Saturday, April 14, 2018

the wisest

Listening to one of my favorite song sets - lots of genres, lots of everything - all of it gorgeous in blended notes and in lyrics. Tucked in among the wonderful for this past week and the one to come, there's this...

"The wisest men still find their way
by the light He gives from day to day
and the strength that's found in knowing
that He came to earth to save.

Sometimes life can be so hard
but there's always rest inside his arms...

The wisest men still find their way to Jesus."

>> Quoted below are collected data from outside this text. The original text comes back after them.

DFT results

NbCr₂/AlN(0001); r²SCAN with HSE06 band edges (remark: this method failed its lab check); electron barrier 2.92 eV; hole barrier 2.68 eV
hexagonal Sm(0001) on a monoclinic ZnSiO₃(110) substrate; r²SCAN+rVV10 (remark: this method failed a lab check: work of separation); work of separation 2.62 J/m²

Simulation summary

We ran r²SCAN on Ca5CuO6 in C2/m and found that its hole mass (at 14° from the normal to the ab plane) is 7.0 m_e and its hole mass (along b) is 8.7 m_e.
We ran r2SCAN+rVV10 on K2CuMgCl5 in Cmc21 and found that its hole mass (along a) is 1.7 m_e and its hole mass (along c) is 9.1 m_e.
When NaCo2As3O10 in P-1 is calculated with r2SCAN+U, the hole mass (along b) is 14 m_e.
We ran r2SCAN+rVV10 on MgZrCl6 in P-31c and found that its hole mass (in the ab plane) is 5.0 m_e and its hole mass (along c) is 1.1 m_e.
We ran r2SCAN+rVV10 on GeSeBr2 in Pnna and found that its hole mass (along b) is 1.3 m_e, its hole mass (along c) is 3.5 m_e and its hole mass (along a) is 25 m_e.
When Bi2Te2Se in P21/m is calculated with r2SCAN+rVV10, the hole mass (at 2° from a) is 0.57 m_e, the hole mass (along b) is 0.68 m_e and the hole mass (at 2° from the normal to the ab plane) is 0.87 m_e.
When LiZn2V3O8 in C2/c is calculated with r2SCAN+U, the hole mass (along b) is 4.2 m_e, the hole mass (at 13° from a) is 4.3 m_e and the hole mass (at 13° from the normal to the ab plane) is 11 m_e.
We ran r²SCAN on NdCuO2 in R-3m and found that its hole mass (in the ab plane) is 4.2 m_e and its hole mass (along c) is 1.1 m_e.
We ran r2SCAN+U on CrO(PO4) in Cc and found that its hole mass (at 11° from [10−1]) is 3.2 m_e, its hole mass (along b) is 3.7 m_e and its hole mass (at 6° from [101]) is 7.3 m_e.
We ran r2SCAN+rVV10 on C6H8N10O10 in P-1 and found that its hole mass (at 7° from [11−1]) is 1.3 m_e, its hole mass (at 17° from [011]) is 8.9 m_e and its hole mass (at 5° from [1−10]) is 29 m_e.
We ran r2SCAN+U on Mg2SnVO6 in P1 and found that its hole mass (at 14° from [1−10]) is 7.7 m_e, its hole mass (at 21° from [11−1]) is 18 m_e and its hole mass (at 8° from [101]) is 25 m_e.
We ran r2SCAN+U on Li3NiAl2O6 in P-1 and found that its hole mass (at 9° from the normal to the bc plane) is 1.1 m_e, its hole mass (at 15° from c) is 4.3 m_e and its hole mass (at 19° from the normal to the ac plane) is 11 m_e.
First-principles data

DFT-r2SCAN gives ZnScGaO4 (R3m) (temperature: 300, carriers: electrons, doping: 19) a mobility of electrons at 300 K by AMSET along the second-best axis of 155 cm²/(V s), a share of polar phonons in the pure crystal's scattering of electrons at 300 K of 95 %, a mobility with 10¹⁹ electrons per cm³ at 300 K by AMSET of 121 cm²/(V s), a conductivity with 10¹⁹ electrons per cm³ at 300 K by AMSET of 194 S/cm, a peak figure of merit with electrons at 300 K for an assumed lattice of 0.10 and an electrons' deformation potential of 5.3 eV.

First-principles data

ordered Si$_{0.5}$Ge$_{0.5}$ (Pnnm) was studied in GGA-PBEsol, where its compression modulus equals 82 GPa.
Calculated properties

Q: What does BLYP+D3 give for triclinic C28H24N2O4S4 (P-1)?
A: The m_e* is 2.54 mₑ.

Q: What does r2SCAN+D3(BJ) give for C10H22 (P-1) (at 1.5 GPa)?
A: The m_e* is 0.77 mₑ.

Q: What does EV93 give for LiLuNiGe (F-43m)?
A: The m_e* is 0.54 mₑ.

Task: estimate the r2SCAN+D3(BJ) result for triclinic C6H12Se2 (P-1).
Answer: m_e* 2.60 mₑ

Q: What does DFT-r2SCAN give for Pb3Cd2S5 (I4/mmm) (+0.75% biaxial strain in the (100) plane)?
A: The m_e* is 0.27 mₑ.

Q: What does DFT-PBEsol give for rhombohedral ScAgSeS (R3m)?
A: The m_e* is 1.33 mₑ.

Q: What does SCAN+rVV10 give for tetragonal Sc2Sr2O5 (P4/mmm) (-1% uniaxial strain along [100])?
A: The m_e* is 0.75 mₑ.

Q: What does DFT-PBEsol give for trigonal SrTa2O6 (strontium metatantalate) (P-31m) (+2.4% biaxial strain in the (10-10) plane, other dimensions held) (remark: doubtful)?
A: The m_e* is 1.50 mₑ.

Task: estimate the optB86b-vdW result for tetragonal TiZrGe2O8 (I-4) (+2.4% biaxial strain in the (001) plane) (remark: doubtful).
Answer: m_e* 7.49 mₑ

Q: What does r2SCAN+D3(BJ) give for triclinic C5H3IN2O2 (P1) (at 4 GPa) (remark: doubtful)?
A: The m_e* is 2.26 mₑ.

Q: What does mBEEF give for triclinic C6H22Br4N2Sn (P-1)?
A: The m_e* is 1.15 mₑ.

Task: estimate the DFT-PBEsol result for monoclinic Fe2P2O7 (iron(II) diphosphate) (C2/m) (-0.5% uniaxial strain along [010]) (remark: doubtful: the gap is so narrow that the bands may be inverted).
Answer: m_e* 8.80 mₑ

## AgCd2InSe2S2 in #42
PET-OMat-S+D3(BJ) (machine-learned potential) results
frequency of the lowest Γ-point optical mode (negative values denote imaginary frequencies): 34.05 1/cm

## ordered CdSe0.6Te0.4 in #160, +0.75% [0001] uniaxial strain
bond-order (force field) results
frequency of the lowest Γ-point optical mode (negative values denote imaginary frequencies): 30.44 1/cm

## Ti2ZnGe3 (titanium zinc germanide) in #38, (100) plane strained biaxially by +1%
DFT-r2SCAN results
frequency of the lowest Γ-point optical mode (negative values denote imaginary frequencies): 85.49 1/cm

## AlBN2 in #26, at 4 GPa
DFT-r2SCAN results
frequency of the lowest Γ-point optical mode (negative values denote imaginary frequencies): 264.6 1/cm
orientation-averaged phonon thermal conductivity at 300 K: 75.00 W m⁻¹ K⁻¹
average lattice thermal conductivity of the isotopically pure crystal at 300 K: 76.39 W m⁻¹ K⁻¹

Task: estimate the diffusion Monte Carlo on cohesion (with LDA's fixed nodes, against r2SCAN+rVV10) result for chlorine trifluoride [Pnma].
Answer: diffusion Monte Carlo correction to the cohesive energy -0.26 eV atom⁻¹

Q: What does diffusion Monte Carlo on cohesion (with LDA's fixed nodes, against r2SCAN) give for PbFCl-type strontium fluorochloride?
A: The diffusion Monte Carlo correction to the cohesive energy is 0.02 eV atom⁻¹.

Task: estimate the diffusion Monte Carlo on cohesion (with LDA's fixed nodes, against r2SCAN) result for SrCa₄(PO₄)₃F [P2₁/m].
Answer: diffusion Monte Carlo correction to the cohesive energy -0.06 eV atom⁻¹

Q: What does diffusion Monte Carlo on cohesion (with LDA's fixed nodes, against r2SCAN) give for Li₂CaSiSe₄ [I4̄2m]?
A: The diffusion Monte Carlo correction to the cohesive energy is 0.05 eV atom⁻¹.

Q: What does diffusion Monte Carlo on cohesion (with LDA's fixed nodes, against r2SCAN) give for Sc₂TeS₂ [Immm]?
A: The diffusion Monte Carlo correction to the cohesive energy is -0.06 eV atom⁻¹.

Task: estimate the diffusion Monte Carlo on cohesion (with LDA's fixed nodes, against r2SCAN) result for Sr₃As₄ [Fdd2].
Answer: diffusion Monte Carlo correction to the cohesive energy -0.11 eV atom⁻¹

Q: What does diffusion Monte Carlo on cohesion (with LDA's fixed nodes, against r2SCAN) give for Ba₂O(SO₄) [I4/mcm]?
A: The diffusion Monte Carlo correction to the cohesive energy is -0.11 eV atom⁻¹.

Task: estimate the diffusion Monte Carlo on cohesion (with LDA's fixed nodes, against r2SCAN) result for Ba₂MgO₃ [Fddd].
Answer: diffusion Monte Carlo correction to the cohesive energy -0.13 eV atom⁻¹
Calculated properties

A (110)-cut slab of Ba2Zn (ca. 12 Å thick, outermost barium exchanged for hafnium) was studied in GGA-PBEsol, where its average nearest-neighbour interatomic distance equals 2.927 Å, its thickness excluding van der Waals radii equals 8.049 Å and its substituent–host NN distance in the slab equals 2.686 Å.
The (10-10) surface of Cu3Ni3Ti2 [R32] (9.8 Å thick layer) was studied in r²SCAN, where its average nearest-neighbour interatomic distance equals 2.388 Å, its vertical distance between the film's topmost and bottommost nuclei equals 8.388 Å and its shortest interatomic distance equals 2.331 Å.
Within r²SCAN, the (100) surface of HfMoO4 [Cmmm] (13.4 Å thick layer) is found to have an average nearest-neighbour interatomic distance of 1.980 Å, a vertical distance between the film's topmost and bottommost nuclei of 12.83 Å and a shortest interatomic distance of 1.887 Å.
The (001) surface of orthorhombic perovskite calcium ruthenium trioxide (10.6 Å thick layer) was studied in r²SCAN, where its average nearest-neighbour interatomic distance equals 2.015 Å, its vertical distance between the film's topmost and bottommost nuclei equals 9.820 Å and its shortest interatomic distance equals 1.839 Å.
Within HSE06, the (110) surface of GaVO4 [Cmcm] (13.8 Å film) is found to have an average nearest-neighbour interatomic distance of 1.716 Å, a vertical distance between the film's topmost and bottommost nuclei of 12.36 Å and a shortest interatomic distance of 1.599 Å.
Within GGA-PBEsol, the (110) surface of BiK3O4 [P-1] (7.6 Å thick layer) is found to have an average nearest-neighbour interatomic distance of 2.239 Å, a vertical distance between the film's topmost and bottommost nuclei of 6.727 Å and a shortest interatomic distance of 2.004 Å.
Within r²SCAN, the (110) surface of Hf4ZrC2N3 [I4mm] (6.8 Å film) is found to have an average nearest-neighbour interatomic distance of 2.212 Å, a vertical distance between the film's topmost and bottommost nuclei of 4.801 Å and a shortest interatomic distance of 2.121 Å.
The (110) surface of Mn4Nb5Ru [P4/mmm] (8.6 Å thick layer) was studied in GGA-PBEsol, where its average nearest-neighbour interatomic distance equals 2.530 Å, its vertical distance between the film's topmost and bottommost nuclei equals 6.649 Å and its shortest interatomic distance equals 2.398 Å.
| Formula | Symmetry | Case | Method | Remark | Result |
|---|---|---|---|---|---|
| AlW2 | I4/mcm, No. 140 | - | DFT (PBEsol) | - | calculated band gap 0.00 eV |
| GaInO6SnSr | R3, No. 146 | constrained to the SrAlInSnO6 lattice | DFT (r2SCAN) | - | static dielectric constant 11.6 |
| ordered Ga0.5Al0.5P0.75Sb0.25 | P3m1, No. 156 | - | DFT (r2SCAN) | without LO-TO splitting | highest zone-center phonon 437 cm-1 |
| CaAlAsO | P63mc | - | SOGGA11 | - | hole mass (harmonic mean over directions) 0.324 m_e |
| ordered CdS0.6Te0.4 | I-4m2, No. 119 | - | rev-vdW-DF2 | - | formation energy -0.56 eV/atom |
| AsGa5N4 | R3m, No. 160 | - | PET-MAD-S 1.6 (machine-learned potential) | without LO-TO splitting | highest zone-center phonon 686 cm-1 |
| Au2IrRu | I-4m2, No. 119 | - | hybrid DFT (HSE06) | - | elastic constant C13 205.3 GPa; elastic constant C33 342.7 GPa; elastic constant C44 58.27 GPa; Poisson's ratio (Hill average) 0.382; longitudinal speed of sound in a polycrystal 4.233 km/s; transverse speed of sound in a polycrystal 1.850 km/s |
| CuGe2NiY | I-4m2, No. 119 | - | PET-OMat-S (machine-learned potential) | - | formation energy -0.60 eV/atom |
| F6SnSr | R-3m, No. 166 | - | RS-DDH | - | calculated smallest direct gap 10.08 eV |
| BaGaInPd | R3m, No. 160 | - | DFT (r2SCAN) | - | density 6.583 g/cm³; mean distance to the nearest neighbour 2.891 Å; lattice constant a 4.514 Å; lattice constant c 18.36 Å; mean distance from the In site to its 6 nearest neighbours 2.865 Å |
| LiBaScAs2 | I-4m2 | on the lattice of LiBaScP2 | hybrid DFT (HSE06) | - | calculated smallest direct gap 1.442 eV |
| K2CuBi | Cmcm | - | r2SCAN+D4 | - | formation energy -0.26 eV/atom |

Oh, to be wise enough to never, ever stop seeking Him. For the strength to stand and stand and stand again.  To love greatly in what seem like the tiniest things that really are the gigantic things. In the days when what I am and what I do seems like so much less than enough. For the gift of remembering to refocus and fix my eyes on forever with Him and not to leave anyone behind for my not having shared. For the grace and mercy of having a heart of flesh, squishy to the point that joy and sorrow flow freely down my face for all to see. Always with the thankful things set before me, so that I do not lose my way in selfish, vain, discontented wandering.

And that in seeking, I am not the only one who comes to see the King ♥

With a hug to Carl Cartee. Quote from his song, "The Wisest Men"


Thursday, April 5, 2018

quiet farewelling

Just after supper, as Jamie and Ila disappeared to the basement shop to paint a new beehive they are building and Meredith and Samuel rushed out to enjoy the last hour and a half of the day, I stepped out onto the porch to read. During what should have been a delightful meal with my family, I discovered that my frustration fuse was unbearably short. I needed a breath of perspective.

So, I gathered a yummy cup of coffee and my current read and found a rocker on the front porch. This weather is deliciously springtime, crisp and cool and life-giving, isn't it? I had just sat down and opened my book when M & S came around the corner by the big camellia chirp-chirping in their own special sibling speak and having a marvelous time. Can you guess my reaction? It was UGH! Another huge indicator that the time I was taking to breathe was urgently needed.

I spoke to them gently, told them I loved them to pieces and particles, and asked could they please be off around the house, because my mom-radar was going off every time I heard their voices. They grinned and said, "Sure, Mom!" and trooped away giggling.

Perhaps it was fifteen minutes total, then, that I spent out there rocking and reading (even turning on the porch light for the last couple of paragraphs so I could finish my chapter). And then I stood there by the porch railing watching as the day gave way to night, a beautiful quiet fare-welling that I would have missed had I not taken the time to step away.

I am unspeakably grateful for the Father's encouragement to step outside and see, and to read and see, and to look inside and see, and to look up and see. A hint, a tiny glimpse of His perspective was just what was so sorely needed. What a joy now to head away from this spot of recording the joy -- into the joy of reading aloud to my sweetlings.